Gideon the Ninth by Tamsyn Muir
My rating: 3 of 5 stars
This book is pretty much a cross-genre odd duck. It's science fiction with magic ("thanergy"--as best as I can figure out, this is life energy, which in the hands of a trained necromancer can be used to communicate with the dead and produce skeleton-servants and skeleton-warriors from bone chips), fantasy with space shuttles and interplanetary travel, nine inhabited planets of an alien system, immortal necromantic Emperors, a feudal government, sword fights, and a main character with dirty magazines and death metal face paint.
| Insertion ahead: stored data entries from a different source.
O 0 5.582 14.024
O 0 21.34 14.002
Y 0 3.258 14.169
Gd 0 28.034 14.376
Gd 0 12.177 14.455
Y 1.796 20.02 14.584
O 0 0.981 14.681
O 0 18.574 14.976
O 1.796 8.396 15.165
O 1.796 24.326 15.21
Y 1.796 6.181 15.328
O 1.796 3.862 15.58
Gd 1.796 15.111 15.598
Gd 1.796 30.857 15.594
Y 0 22.98 15.679
O 1.796 21.613 16.286
O 0 27.149 16.421
O 0 11.263 16.477
Y 0 9.042 16.564
O 0 15.825 16.692
O 0 6.679 16.789
Gd 0 0.206 16.913
Y 1.796 25.841 16.951
Gd 0 17.968 17.076
O 1.796 13.851 17.546
O 1.796 1.287 17.585
O 0 24.469 17.567
Gd 1.796 3.384 17.678
O 1.796 29.979 17.7
O 1.796 9.361 17.862
Y 1.796 11.572 18.045
Gd 1.796 20.854 18.281
Y 0 28.445 18.252
Y 0 14.409 18.587
O 1.796 27.25 18.647
O 0 32.732 18.79
Gd 0 6.358 18.866
O 0 12.374 19.128
Y 1.796 31.64 19.071
Gd 0 23.69 19.504

A (10-13) slab (20 Gd, 40 O and 20 Y atoms, net moment 0.1 μB), relaxed in r2SCAN with the first 32 atoms held:
80
Lattice="7.1951 0 0 -1.8169 16.0872 0 0 0 28.9305" pbc="T T F"
O 1.811 3.169 12.339
O 5.405 3.172 12.338
O 0.002 8.618 12.397
O 3.604 8.618 12.4
Y 0.012 1.722 12.58
Y 3.61 1.722 12.58
O 1.814 0.273 12.821
O 5.408 0.275 12.82
O 1.798 10.914 12.759
O 5.4 10.914 12.762
Gd 1.813 4.99 13.637
Gd 5.409 4.991 13.637
Y 1.805 8.863 13.847
Y 5.402 8.863 13.847
Gd 1.797 12.736 14.056
Gd 5.396 12.735 14.057
O 0.019 1.363 14.873
O 3.612 1.366 14.872
O 1.811 6.812 14.935
O 5.405 6.812 14.932
Y 0 16.003 15.114
Y 3.598 16.003 15.114
O 0.006 9.108 15.293
O 3.607 9.108 15.296
O 1.798 14.556 15.355
O 5.4 14.554 15.356
Gd 0.02 3.184 16.172
Gd 3.616 3.185 16.171
Y 0.012 7.057 16.381
Y 3.61 7.057 16.381
Gd 0.004 10.93 16.59
Gd 3.603 10.929 16.591
Gd -0.021 0.535 8.759
Gd 3.538 0.531 8.778
Y 1.8 12.571 9.144
Y 5.389 12.563 9.138
O 1.795 10.604 9.914
O 5.398 10.599 9.913
O 0.025 4.861 10.002
O 3.614 4.861 10.003
O 5.339 14.833 10.021
Y 1.818 3.593 10.149
O 1.823 14.826 10.066
Y 5.416 3.602 10.156
O 0.001 1.97 10.319
O 3.632 1.974 10.32
O -0.007 12.687 10.304
O 3.593 12.66 10.328
Gd 0.024 6.762 11.098
Gd 3.619 6.758 11.101
Y -0.001 10.613 11.288
Y 3.598 10.596 11.283
Gd -0.037 14.709 11.328
Gd 3.59 14.644 11.404
O 0.001 5.096 17.442
O 0.01 15.701 17.394
O 3.602 15.702 17.393
O 1.797 2.979 17.519
O 5.393 2.98 17.517
O 3.596 5.1 17.453
Y 1.81 14.221 17.653
Y 5.409 14.23 17.661
O 1.8 7.191 17.848
O 5.406 7.191 17.848
O 0.014 12.775 17.88
O 3.614 12.781 17.871
Y 1.796 5.077 18.633
Y 5.402 5.077 18.629
Gd 1.8 1.195 18.874
Gd 5.399 1.198 18.872
Gd 1.846 8.913 19.292
Gd 5.441 8.909 19.303
O 1.824 13.715 19.95
Y 3.623 12.15 20.007
Y 0.025 12.164 20.022
O 5.409 13.71 19.954
O 1.817 10.885 20.238
O 5.428 10.88 20.241
Gd -1.715 15.289 21.288
Gd 1.884 15.283 21.293

A (10-11) slab (16 Gd, 32 O and 16 Y atoms, net moment 1.2 μB), relaxed in r2SCAN with the first 28 atoms held:
64
Lattice="7.1951 0 0 1.7927 13.4655 0 0 0 26.7471" pbc="T T F"
Gd 1.813 8.36 11.238
Gd 5.409 8.361 11.237
O 3.607 12.799 11.224
O 7.201 12.798 11.222
Y 3.61 4.935 11.488
Y 7.207 4.935 11.488
Gd 1.81 1.509 11.739
Gd 5.406 1.509 11.738
O 1.811 10.537 11.754
O 5.405 10.536 11.751
O 1.814 3.682 12.257
O 5.408 3.685 12.255
Y 3.61 11.308 13.001
Y 7.207 11.308 13.001
O 3.612 5.468 13.746
O 7.214 5.465 13.748
O 5.408 12.079 14.249
Gd 3.616 7.641 14.264
Gd 7.215 7.641 14.265
O 1.814 12.08 14.252
Y 1.817 4.215 14.515
Y 5.414 4.215 14.515
Gd 3.614 0.79 14.765
Gd 7.213 0.789 14.766
O 3.612 9.816 14.779
O 7.214 9.817 14.781
O 3.615 2.965 15.283
O 7.217 2.963 15.285
O 3.622 7.006 7.885
O 7.213 7.014 7.878
Gd 3.578 9.205 8.104
Gd 7.214 9.21 8.074
Gd 3.604 2.556 8.451
Gd 7.2 2.558 8.454
Y 1.82 5.915 8.527
Y 5.418 5.911 8.521
O 3.611 11.226 8.92
O 7.199 11.211 8.917
O 3.624 4.49 9.252
O 7.228 4.494 9.252
Y 1.808 11.982 10.033
Y 5.404 11.993 10.035
O 3.612 1.585 10.344
O 7.214 1.595 10.351
O 1.817 6.189 10.762
O 5.413 6.191 10.756
Y 1.815 10.615 15.965
Y 5.415 10.616 15.961
O 1.815 4.735 16.808
O 5.414 4.725 16.806
Gd 5.453 6.851 17.34
O 3.614 11.307 17.27
O 7.21 11.289 17.287
Y 3.618 3.326 17.446
Gd 1.827 6.852 17.368
Y 7.211 3.332 17.455
O 1.843 9.121 17.84
O 5.397 9.119 17.821
Gd 1.803 0.051 17.91
Gd 5.434 0.026 17.977
O 1.816 2.208 18.124
O 5.414 2.188 18.133
Y 7.219 9.782 18.831
Y 3.629 9.853 18.845

A (10-10) slab (8 Gd, 16 O and 8 Y atoms), relaxed in r2SCAN:
32
Lattice="3.5915 0 0 0 13.1009 0 0 0 26.8176" pbc="T T F"
Gd 1.796 9.826 7.508
O 1.796 7.658 7.896
Relaxed structures from a DFT study of Al(C2H5)2F adsorbed on Al/Co-terminated CoAl(110)

They can include metastable forms and reference structures, such as a clean host or a free molecule. Learned potentials proposed many of the starting structures, and made any amorphous part.

A slab (Al33C4Co32FH10), relaxed in rev-vdW-DF2 with the first 32 atoms held:
80
Lattice="9.8332 0 0 -3.2777 9.2708 0 0 0 25" pbc="T T F"
Al 0 0 6
Co 2.458 0 6
Al 4.917 0 6
Co 7.375 0 6
Co -0.819 2.318 6
Al 1.639 2.318 6
Co 4.097 2.318 6
Al 6.555 2.318 6
Al -1.639 4.635 6
Co 0.819 4.635 6
Al 3.278 4.635 6
Co 5.736 4.635 6
Co -2.458 6.953 6
Al 0 6.953 6
Co 2.458 6.953 6
Al 4.917 6.953 6
Co 0.819 1.159 8.007
Al 3.278 1.159 8.007
Co 5.736 1.159 8.007
Al 8.194 1.159 8.007
Al 0 3.477 8.007
Co 2.458 3.477 8.007
Al 4.917 3.477 8.007
Co 7.375 3.477 8.007
Co -0.819 5.794 8.007
Al 1.639 5.794 8.007
Co 4.097 5.794 8.007
Al 6.555 5.794 8.007
Al -1.639 8.112 8.007
Co 0.819 8.112 8.007
Al 3.278 8.112 8.007
Co 5.736 8.112 8.007
Co 7.351 0.011 10.007
Al 9.826 0.002 10.008
Al 1.628 2.321 9.999
Co 4.112 2.303 9.996
Al 6.554 2.321 10.035
Co 9.006 2.322 9.995
Al 3.281 4.634 10.004
Co 5.745 4.635 9.986
Al 8.193 4.632 9.995
Co 0.821 4.653 10.014
Co 2.447 6.948 10.022
Co -2.452 6.954 9.989
Al 4.926 6.956 10.001
Co -0.811 9.259 9.997
Al 0.018 6.969 10.063
Al 1.631 9.259 10.051
Co 0.795 1.173 11.93
Co 2.46 3.462 11.901
Co 7.388 3.517 11.937
Co -0.847 5.792 11.942
Co 4.115 5.803 11.908
Co 5.72 8.124 11.928
Co 5.711 1.163 12.017
Al 3.206 1.185 12.06
Al 8.2 1.168 12.099
Al 0.003 3.497 12.141
Al 4.907 3.513 12.075
Al -1.664 8.126 12.084
Al 3.298 8.068 12.085
Al 6.56 5.825 12.157
Co 0.85 8.208 12.162
Al 1.69 5.745 12.267
H 5.961 1.377 13.739
Al -0.236 6.471 14.052
C 1.667 8.602 14.056
F 1.41 5.731 14.233
H 2.54 7.974 14.328
C 5.267 0.776 14.438
H 4.368 1.385 14.61
H 0.905 8.276 14.794
H -2.745 8.086 15.149
H 5.887 0.824 15.354
H -1.342 9.066 15.587
C -1.017 6.9 15.813
C -1.902 8.155 15.857
H -1.612 6.014 16.102
H -0.203 6.968 16.555
H -2.33 8.322 16.858

A slab (Al33C4Co32FH10), relaxed in rev-vdW-DF2 with the first 32 atoms held:
80
Lattice="9.8332 0 0 -3.2777 9.2708 0 0 0 25" pbc="T T F"
Al 0 0 6
Co 2.458 0 6
Al 4.917 0 6
Co 7.375 0 6
Co -0.819 2.318 6
Al 1.639 2.318 6
Co 4.097 2.318 6
Al 6.555 2.318 6
Al -1.639 4.635 6
Co 0.819 4.635 6
Al 3.278 4.635 6
Co 5.736 4.635 6
Co -2.458 6.953 6
Al 0 6.953 6
Co 2.458 6.953 6
Al 4.917 6.953 6
Co 0.819 1.159 8.007
Al 3.278 1.159 8.007
Co 5.736 1.159 8.007
Al 8.194 1.159 8.007
Al 0 3.477 8.007
Co 2.458 3.477 8.007
Al 4.917 3.477 8.007
Co 7.375 3.477 8.007
Co -0.819 5.794 8.007
Al 1.639 5.794 8.007
Co 4.097 5.794 8.007
Al 6.555 5.794 8.007
Al -1.639 8.112 8.007
Co 0.819 8.112 8.007
Al 3.278 8.112 8.007
Co 5.736 8.112 8.007
Co 7.364 0.013 10.002
Al 1.634 2.313 9.997
Co 4.121 2.32 10.035
Co 9.011 2.318 9.985
Al -1.639 4.639 10.007
Co 0.815 4.635 9.993
Al 3.271 4.638 10.013
Co 5.728 4.622 10.017
Al -0.003 6.947 10.018
Co -2.455 6.952 9.997
Co 2.449 6.96 9.983
Al 4.924 6.952 9.993
Al -3.269 9.269 10.01
Co -0.809 9.266 9.993
Al 4.922 0.012 10.055
Al 6.545 2.307 10.061
Co 0.836 1.161 11.932
Co 2.417 3.459 11.908
Co 7.38 3.471 11.946
Co -0.826 5.779 11.947
Co 4.092 5.833 11.902
Co 0.802 8.088 11.939
Co 5.74 8.099 11.918
Al 3.263 1.168 12.079
Al 8.244 1.152 12.07
Al 1.638 5.778 12.13
Al 6.56 5.782 12.143
Al -1.649 8.105 12.144
Al 3.294 8.095 12.059
Co 5.764 1.114 12.207
Al -0.02 3.467 12.158
Al 4.84 3.543 12.259
Al 6.592 2.578 14.057
H 4.622 0.012 14.192
F 5.043 3.556 14.181
C 5.553 0.596 14.306
H 3.356 7.974 14.594
H 7.603 0.108 15.025
H 5.179 1.369 15.02
C 3.298 8.981 15.042
H -1.324 4.775 15.188
H 8.582 2.268 15.651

This sounds very much like throwing everything at the wall to see what sticks and cranking it up to 11, and it doesn't always work. I'll give the author props for creating the rules of her world and sticking to them, even when many of those rules are flat-out bonkers. And she does write a tense, fast-paced and very good final fight scene. I don't object to the worldbuilding as such. What I objected to is a passive, opaquely written main character I wasn't particularly interested in and couldn't really relate to. I had a lot of trouble getting into this book, and I soon realized it was because I didn't want to be in Gideon Nav's head. I wanted to be in the head of the person I thought was the real driver of the plot, Harrowhark Nonagesimus. I didn't get that wish until the very end of the book, and the epilogue and fragment of the last chapter, from Harrowhark's POV, is the only reason this book is rated where it is.
(But my appetite is certainly whetted for the sequel, Harrow the Ninth.)
Your tolerance for this book will depend on whether you can handle a lot of over-the-top, disparate worldbuilding and storytelling elements that are blended together, with varying degrees of success, into their own unique stew. For me, the jury's still out as to whether that uniqueness is a good thing or a bad thing. But this author definitely takes risks. I suppose that is a triumph all by itself.